Thoughts on, and a place to discuss, the plot details we can't reveal in our review.
For those who have seen the episode in full, some “stray observations”:
• For the record, I loved Sorkin’s screenplays for The Social Network and Moneyball, both of which turned potentially dry profiles of high-powered wonks into dynamic narratives that presented complex material and complex men with great wit and accessibility. But my cubicle-mate Kevin McFarland just observed that it helped to have strong directors around to “de-Sorkinize” the material. I’m not convinced anyone can hold his excesses in check this time around.
• Will’s “Worst. Generation. Ever.” line rankles quite a lot, since the Millennials have essentially inherited a giant box of shit (no jobs, massive debt, global warming, etc.) and haven’t even had the chance to make fertilizer out of it. It might be okay to disagree with Will’s nonsense if he weren’t so clearly a mouthpiece for Sorkin.

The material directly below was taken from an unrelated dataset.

Output of a DFT surrogate for materials that may not exist (not simulated directly).

| Crystal | Functional | Remark | Young's modulus [GPa] |
|---|---|---|---|
| Li0.71Al0.29O0.79 glass | ML-r²SCAN+rVV10 | a learned potential made the glass | 88 |
| La0.46Zr0.31Hf0.23O1.77 glass | ML-r²SCAN+rVV10 | a learned potential made the glass | 106 |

• The somebody-is-saying-something-important piano cue kicks in three times during the pilot—once during Will’s meltdown and twice more during a couple of MacKenzie’s monologues about “reclaiming the fourth estate” and “speaking truth to stupid.” It’s as excruciating here as it was on the lesson-filled early episodes of Sports Night.
• Emily Mortimer none-too-subtly functions as Will’s conscience in the pilot. Her “this is journalism at its most meaningful” look is already driving me batty.
• Lots of references to real news figures should grease up the media machine every week, though it was sad to hear James O’Keefe’s name come up. Don’t feed the troll, folks.